Total sales were reported at £2.22bn, pretty much in line with consensus of £2.23bn, as the FTSE 100 group was hit by a 3% currency headwind and 1% adverse net impact from M&A activity.
"A strong and broad-based performance from our consumer health brands continues to deliver growth and outperformance, aided by a strong flu season," said chief executive Rakesh Kapoor.
Consumer health, which makes up 32% of net revenue, delivered 13% LFL growth despite tough comparatives thanks to "innovation and brand-building initiatives" he added.
Hygiene, up 3%, was strongest in developing markets, driven by Dettol and Harpic penetration programmes, offset by weakness in more developed economies. Home suffered a soft start, down 1%, following last year's launch of a new Air Wick product.
There was broad-based growth across all key geographies, with Europe and North America up 4% LFL and developing markets up 6% LFL as an improving trend in India was slightly balanced by weaker performance from Latin America.
Russia had a strong performance in the quarter, driven by price increases, a strong flu season and softer than expected slowdown in volume growth, though understandably the outlook remains uncertain.

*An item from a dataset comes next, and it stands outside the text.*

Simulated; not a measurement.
{"formula": "Ag2MgAsSe4", "space_group": "I-4", "property": "plasma frequency and Fermi velocity", "method": {"name": "r²SCAN+rVV10", "program": "The DFT code and BoltzTraP2 26.3.1", "known_error": "In our tests on 28 metals, its plasma frequencies missed the measured ones by 13% in the median and were mostly too high, most of all in the magnets Fe and FeSn, at 1.7 and 2.6 times the measured."}, "notes": ["BoltzTraP2 interpolated the bands from 456 irreducible k-points. The sums over the Fermi surface are at 300 K, without spin–orbit coupling. The plasma frequency is Drude's, unscreened. All electrons are taken to have one mean free path λ, which isn't calculated. Correlations that make electrons heavier are left out."], "structure": {"cell": {"a": 6.063, "c": 11.404}, "sites": [["Ag", "2a", 0, 0, 0], ["Ag", "2c", 0, 0.5, 0.25], ["Mg", "2b", 0, 0, 0.5], ["As", "2d", 0, 0.5, 0.75], ["Se", "8g", 0.2359, 0.2573, 0.6278]], "relaxed_in": "r²SCAN+rVV10", "starting_structure": "a calculated one from the Alexandria database"}, "values": {"plasma_frequency_eV": 1.72, "rms_fermi_velocity_1e5_m_per_s": 2.38, "resistivity_times_mean_free_path_1e-16_ohm_m2": 40.7, "lowest_plasma_frequency_eV": 0.91, "highest_plasma_frequency_eV": 2.01, "resistivity_times_mean_free_path_along_best_axis_1e-16_ohm_m2": 30.4, "resistivity_times_mean_free_path_along_worst_axis_1e-16_ohm_m2": 128}, "ground_state": {"method": "r²SCAN+rVV10", "program": "dft", "energy_above_hull_meV_per_atom": 130, "magnetic_order": "none"}, "notes_on_the_results": {"notes": ["The plasma frequency is 2.01 eV in the ab plane and 0.91 along c, with a root mean square of 1.72. On their own k-mesh, these sums have 0.53 states per eV and atom at the Fermi level.", "The resistivity times λ is 30.4 × 10⁻¹⁶ Ω m² in the ab plane and 128 along c, with a harmonic mean of 40.7."]}, "run_times": {"this_property": ["r²SCAN+rVV10 single point with band energies, 5 runs (8 atoms, 245 k-points): from 9 s (bands at 67 k-points) to 27 s (bands at 456 k-points) on 16 vCPUs (AMD EPYC), summing to 98 s.", "BoltzTraP2, band interpolation and Boltzmann transport, 3 runs (8 atoms, 1 band): from 2 s (67 irreducible k-points) to 2 s (456 irreducible k-points) on 4 vCPUs (Intel Xeon), summing to 6 s.", "Together these used 27 vCPU-minutes."]}}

Kapoor added that his new efficiency-and-earnings plan, Project Supercharge, announced in February, had been "fully embraced by the organisation creating a more efficient and effective RB", which is expected to boost margins.
Analysts at broker Shore Capital were unsure whether the rather vague headline LFL growth figure reported of 5% with no decimal place represented "a significant beat at 5.4% or more modest outperformance at 4.5% is not clear...We suggest the latter."
They tweaked down their full year earnings per share forecasts by 1% to 236.7p to reflect currency moves through this first quarter, predicated upon 3.9% LFL growth and 25bp EBIT margin accretion to 25.2%.